Distribution of Metis Scrip in Association with Manitoba Act - Land Dispossession


Excerpts from "The Forgotten People" in the "relevant resources" section below detail the alienation of Metis people from their land through the Manitoba Act and processes of scrip certificate distribution. In 1886 the Metis of Manitoba petitioned the government, stating that their land patents and scrip had been stolen. Some Metis reported that their scrip had been stolen when land speculators forged powers of attorney (by bringing in someone to impersonate the Metis scrip owner) at the land office. The government officials at the land office were fully aware that this occurred and supported the theft of land by land speculators by forging powers of attorney. This constitutes government fraud.----Some primary sources, such as interviews with Metis women Agnes Amyotte Fisher and Celina Amyotte Poitras, as well as with Metis man Gilbert Rose, confirm that their Metis family received scrip certificates and land. However, other Metis interview participants, such as Pauline Anderson, Billie (Marie) Robison and Norma Welsh, as well as Metis man Joe Terranso, disclose that their families never received land or payment for their scrip certificates. Metis man Joe Vandale reports that his Metis family had to purchase their land (which implies that their land rights were not recognized by the government). Metis man Pierre Vandale reported that the government did no sufficiently inform Metis people of the significance or value of scrip certificates (this is also implied in the interview with Emily Norris Roehl). Metis man Frank Auger testifies that some First Nations people felt confined by treaty regulations, and thus took scrip instead, which they later regretted because the land that had been set aside for them for hunting was, in actuality, too small. Metis historian Harry Daniels reported that in Alberta in 1935, "I have found that the destitute, the most destitute people amongst the Metis today, are the direct descendants of the Indians who left the treaty in favour of scrip. They were misled in thinking that they were being taken out of bondage, they were misled in giving up their treaty.”

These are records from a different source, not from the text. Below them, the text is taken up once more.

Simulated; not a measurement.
{"formula": "Sc2CoPt", "space_group": "P4/mmm", "property": "magnetic ground state among collinear orders", "method": {"name": "r²SCAN", "program": "dft", "known_error": "On metals of V to Ni other than oxides and halides in our tests, it told rightly whether a magnet has a net moment or is an antiferromagnet in 82 of 96, made strong magnets' net moments 14% too large on average, and gave moments to 13 of 22 that have no magnetic order. Its competing phases and elements may have used any of our builds. Put on one zero, their energies agreed within 0.13 meV per atom in nine of ten, but about one magnetic run in fifty ended in another state."}, "notes": ["The moments are spins alone, and a site's is that within a sphere whose radius is about 0.4 of its atom's shortest bond.", "The values with spin–orbit coupling rest on a further run, with no atom moved and the spins started along c. All the others leave it out.", "The polarisation is averaged over about 0.1 eV.", "Moments that are too large can reverse the polarisation's sign, as they do in iron.", "In our tests r²SCAN made most magnetic metals' net moments too large, a few by over half. A weak moment can be several times too large, and even a large one may not be real."], "caution": "Some of these results are doubtful; see the notes after them.", "structure": {"cell": {"a": 4.524, "c": 3.285}, "sites": [["Sc", "2e", 0, 0.5, 0.5], ["Co", "1a", 0, 0, 0], ["Pt", "1c", 0.5, 0.5, 0]], "relaxed_in": "r²SCAN", "starting_structure": "a calculated one from the Alexandria database"}, "values": {"magnetic_order": "ferromagnetic", "kind_of_order_is_decided_in_this_method": true, "net_moment_μB_per_formula_unit": 0.75, "magnetisation_T": 0.13, "site_moments_μB": {"Sc": -0.18, "Co": 1.5, "Pt": 0.08}, "spin_polarisation_at_fermi_level_percent": 53, "with_spin_orbit": {"sizes_of_spin_moments_μB": {"Sc": 0.18, "Co": 1.5}, "net_spin_moment_μB_per_formula_unit": 0.75}, "without_it_on_the_same_k_points": {"sizes_of_spin_moments_μB": {"Sc": 0.18, "Co": 1.5}, "net_spin_moment_μB_per_formula_unit": 0.74}, "list_of_orders": [{"order": "parallel spins", "energy_meV_per_magnetic_atom": 0}, {"order": "spins opposed in none of the Co–Co pairs at 3.28 Å and all at 4.53 Å", "energy_meV_per_magnetic_atom": 12.4}, {"order": "spins opposed in half of the Co–Co pairs at 3.28 Å and none at 4.53 Å", "energy_meV_per_magnetic_atom": 71}, {"order": "spins opposed in half of the Co–Co pairs at 3.28 Å and all at 4.53 Å", "energy_meV_per_magnetic_atom": 85}, {"order": "spins opposed in all of the Co–Co pairs at 3.28 Å and all at 4.53 Å", "energy_meV_per_magnetic_atom": 91}]}, "ground_state": {"method": "r²SCAN", "program": "dft", "energy_above_hull_meV_per_atom": 0}, "notes_on_the_results": {"notes": ["By their coarse meshes of k-points, the list's energies can be several meV off.", "This is the lowest state found from ten collinear starts. The list's distances and energies, per Co, are from rougher runs with fewer k-points, on the structure relaxed from parallel spins. With the two compared states relaxed and with the full k-points, the best other state lies 9.2 meV per Co higher. The list leaves out further states, from +99 up."]}}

the scattering of fast beams between 1954 and 1974, and mostly come from one review (Leonas, Sov. Phys. Usp. 15, 266 (1973)). At the middles of those curves, from 0.4 to 78 eV, r²SCAN's closest approach is off by a mean 5.4% (the mark was 5%, the signed mean is +3.7% and the worst 13%), CCSD(T)'s by 5.4% and the ZBL formula's by 9.7%. In its changes between pairs, of a mean 0.61 Å, r²SCAN is off by 21% (the mark was a third), with the right sign in 219 of the 222 over 0.1 Å.", "free_atoms_in_r²SCAN": {"Rb": {"spin": 1, "highest_filled_level_eV": -2.49}, "Cs": {"spin": 1, "highest_filled_level_eV": -2.32}}, "energies_eV": [{"distance_Å": 0.35, "r²SCAN": 7987.9, "LDA": 7964.5, "PBE0": 7983.7, "ωB97M-V": 7989.3, "Hartree–Fock": 8007.6, "ZBL": 8108.9, "Kr–C": 7607.3, "Molière": 8510.0}, {"distance_Å": 0.4, "r²SCAN": 5477.7, "LDA": 5458.2, "PBE0": 5474.8, "ωB97M-V": 5479.2, "Hartree–Fock": 5496.3, "MP2": 5489.9, "CCSD(T)": 5491.1, "ZBL": 5609.7, "Kr–C": 5236.1, "Molière": 6122.7}, {"distance_Å": 0.45, "r²SCAN": 3902.7, "LDA": 3885.7, "PBE0": 3900.5, "ωB97M-V": 3904.0, "Hartree–Fock": 3920.9, "MP2": 3914.4, "CCSD(T)": 3915.3, "ZBL": 3989.6, "Kr–C": 3699.4, "Molière": 4501.3}, {"distance_Å": 0.5, "r²SCAN": 2889.9, "LDA": 2875.8, "PBE0": 2888.7, "ωB97M-V": 2891.8, "Hartree–Fock": 2907.3, "MP2": 2901.9, "CCSD(T)": 2902.5, "ZBL": 2901.9, "Kr–C": 2670.8, "Molière": 3362.3}, {"distance_Å": 0.6, "r²SCAN": 1690.0, "LDA": 1679.1, "PBE0": 1688.9, "ωB97M-V": 1691.9, "Hartree–Fock": 1704.5, "MP2": 1698.9, "CCSD(T)": 1699.6, "ZBL": 1617.9, "Kr–C": 1466.3, "Molière": 1940.2}, {"distance_Å": 0.7, "r²SCAN": 1009.4, "LDA": 1000.2, "PBE0": 1008.9, "ωB97M-V": 1010.9, "Hartree–Fock": 1024.4, "MP2": 1017.2, "CCSD(T)": 1018.2, "ZBL": 950.7, "Kr–C": 848.8, "Molière": 1155.0}, {"distance_Å": 0.8, "r²SCAN": 617.3, "LDA": 610.3, "PBE0": 617.1, "ωB97M-V": 618.7, "Hartree–Fock": 629.2, "MP2": 623.0, "CCSD(T)": 624.0, "ZBL": 580.9, "Kr–C": 510.7, "Molière": 702.6}, {"distance_Å": 0.9, "r²SCAN": 398.6, "LDA": 393.0, "PBE0": 398.5, "ωB97M-V": 399.8, "Hartree–Fock": 408.7, "MP2": 403.2, "CCSD(T)": 404.0, "ZBL": 366.0, "Kr–C": 316.1, "Molière": 434.3}, {"distance_Å": 1.0, "r²SCAN": 270.5, "LDA": 265.8, "PBE0": 270.4, "ωB97M-V": 271.5, "Hartree–Fock": 279.4, "MP2": 274.3, "CCSD(T)": 275.1, "ZBL": 236.6, "Kr–C": 199.9, "Molière": 271.9}, {"distance_Å": 1.1, "r²SCAN": 189.7, "LDA": 185.6, "PBE0": 189.6, "ωB97M-V": 190.6, "Hartree–Fock": 197.3, "MP2": 193.0, "CCSD(T)": 193.7, "ZBL": 156.4, "Kr–C": 128.4, "Molière": 171.9}, {"distance_Å": 1.2, "r²SCAN": 135.3, "LDA": 131.9, "PBE0": 135.2, "ωB97M-V": 136.4, "Hartree–Fock": 141.8, "MP2": 138.2, "CCSD(T)": 138.7, "ZBL": 105.5, "Kr–C": 83.44, "Molière": 109.6}, {"distance_Å": 1.3, "r²SCAN": 97.42, "LDA": 94.28, "PBE0": 97.31, 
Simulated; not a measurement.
{"formula": "MnScO3", "space_group": "P2_1/c", "property": "magnetic ground state among collinear orders", "method": {"name": "r²SCAN+U (U = 1.7 eV on Mn)", "program": "dft", "known_error": "On oxides and halides with a U in our tests, it told rightly whether a magnet has a net moment or is an antiferromagnet in 158 of 184, missed measured ordered moments by 0.3 μB on average, and gave an order to 10 of 11 that really have none. Its competing phases and elements may have used one too. Put on one zero, their energies agreed within 0.13 meV per atom in nine of ten, but about one magnetic run in fifty ended in another state."}, "notes": ["The moments are spins alone, and a site's is that within a sphere whose radius is about 0.4 of its atom's shortest bond.", "A label such as Mn1 counts that element's sites, in the structure's order.", "A real form can lie above another if it is made at high pressure or temperature. DFT can also misrank two forms, as r²SCAN puts rutile above anatase, and hcp Co above bcc.", "In our tests on oxides, the gap in r²SCAN with a U missed measured ones by 0.5 eV on average, and was about as often too wide as too narrow."], "caution": "Some of these results are doubtful; see the notes after them.", "values": {"magnetic_order": "ferromagnetic", "kind_of_order_is_decided_in_this_method": false, "net_moment_μB_per_formula_unit": 4.0, "magnetisation_T": 0.88, "site_moments_μB": {"Mn1": 3.33, "Mn2": 3.34, "O2": 0.04}, "list_of_orders": [{"order": "parallel spins", "energy_meV_per_magnetic_atom": 0}, {"order": "spins opposed in none of the Mn1–Mn2 pairs at 3.69 Å, half at 3.89 Å and none of the Mn1–Mn1 pairs at 5.06 Å", "energy_meV_per_magnetic_atom": 1.4}, {"order": "spins opposed in half of the Mn1–Mn2 pairs at 3.69 Å, half at 3.89 Å and all of the Mn1–Mn1 pairs at 5.06 Å", "energy_meV_per_magnetic_atom": 2.8}, {"order": "spins opposed in all of the Mn1–Mn2 pairs at 3.69 Å, none at 3.89 Å and none of the Mn1–Mn1 pairs at 5.06 Å", "energy_meV_per_magnetic_atom": 11.3}]}, "structure": {"cell": {"a": 5.058, "b": 5.372, "c": 8.958, "beta": 120.02}, "sites": [["Mn", "2a", 0, 0, 0], ["Mn", "2d", 0.5, 0, 0.5], ["Sc", "4e", 0.205, 0.0726, 0.73], ["O", "4e", 0.1299, 0.1879, 0.4485], ["O", "4e", 0.197, 0.6804, 0.4016], ["O", "4e", 0.4239, 0.0758, 0.2732]], "relaxed_in": "r²SCAN+U (U = 1.7 eV on Mn)", "starting_structure": "a calculated one from the Materials Project"}, "measured": ["The measured magnetic order is antiferromagnetic, down to 2 K, by heat capacity and magnetisation (Yu et al., arXiv:1403.4807, 2014).", "A real order can be non-collinear, or repeat over a longer distance than any of the few arrangements that are calculated."], "ground_state": {"method": "r²SCAN+U", "program": "dft", "energy_above_hull_meV_per_atom": 51}, "notes_on_the_results": {"notes": ["By their coarse meshes of k-points, the list's energies can be several meV off.", "The crystal lies 51 meV per atom above another structure of this formula, one from the Materials Project in space group P6_3cm.", "The magnetic order is undecided, since the lowest states are too close to rank with confidence. One of them has opposed spins and no net moment, and the values are for another. The pairs that O bridges at over 140° are Mn–O–Mn at 3.69 Å (142°).", "This is the lowest state found from 21 collinear starts. The list's distances and energies, per Mn, are from rougher runs with fewer k-points, on the structure relaxed from parallel spins. With the two compared states relaxed and with the full k-points, the best other state lies 0.5 meV per Mn higher. The gap depends on the order: in r²SCAN+U and on the same k-points, another state, with opposed spins and no net moment, has a gap that is 0.35 eV wider. The list leaves out further states, from +3.1 up.", "The electrons with a U may settle in several states, and this is the lowest that a search found in this cell."]}}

D.N. Sprague argues that the petition accurately describes how the Metis were treated by scrip commissions. He indicates that a very small portion of money scrip reached the Metis claimants and much was pocketed by assignees and attorneys.

Unlike the Aboriginal extinguishment to land title, which left non-Metis Aboriginal peoples with a protected land base, the Metis were not protected from land speculators in times of destitution. Aside from the forging and impersonation of Metis individuals, many Metis also sold their land scrip out of desperation. As well, information regarding the meaning of land scrip certificates was not readily provided by the government, and the land that was granted was often difficult to locate. This left the Metis in a severely disadvantaged position, as they did not understand the value of their land scrip certificates. The government was aware that land speculation was occurring and that land scrip certificates were being sold at a fraction of the price, yet did not enact legislation that would have protected the Metis from land speculators. As well, the government did not provide financial support to Metis that would have prevented poverty and aided them in the transition from a buffalo economy to an agricultural economy, despite the fact that government encouragement of settlement and a lack of legislated hunting protections allowed new settlers to destroy the previously plentiful buffalo population. The lack of a land base increased the difficulty of transition to an agricultural economy, and as a result, many Metis resorted to illegally squatting on road allowances to survive. A primary source interview with Metis man Joe Vandale (in the "Related Resources" section on this page) indicates that some land-dispossessed Metis in Saskatchewan were permitted to buy homesteads, but their subjection to the same process required of non-Indigenous people is indicative of a further dishonouring of their land rights as Indigenous peoples.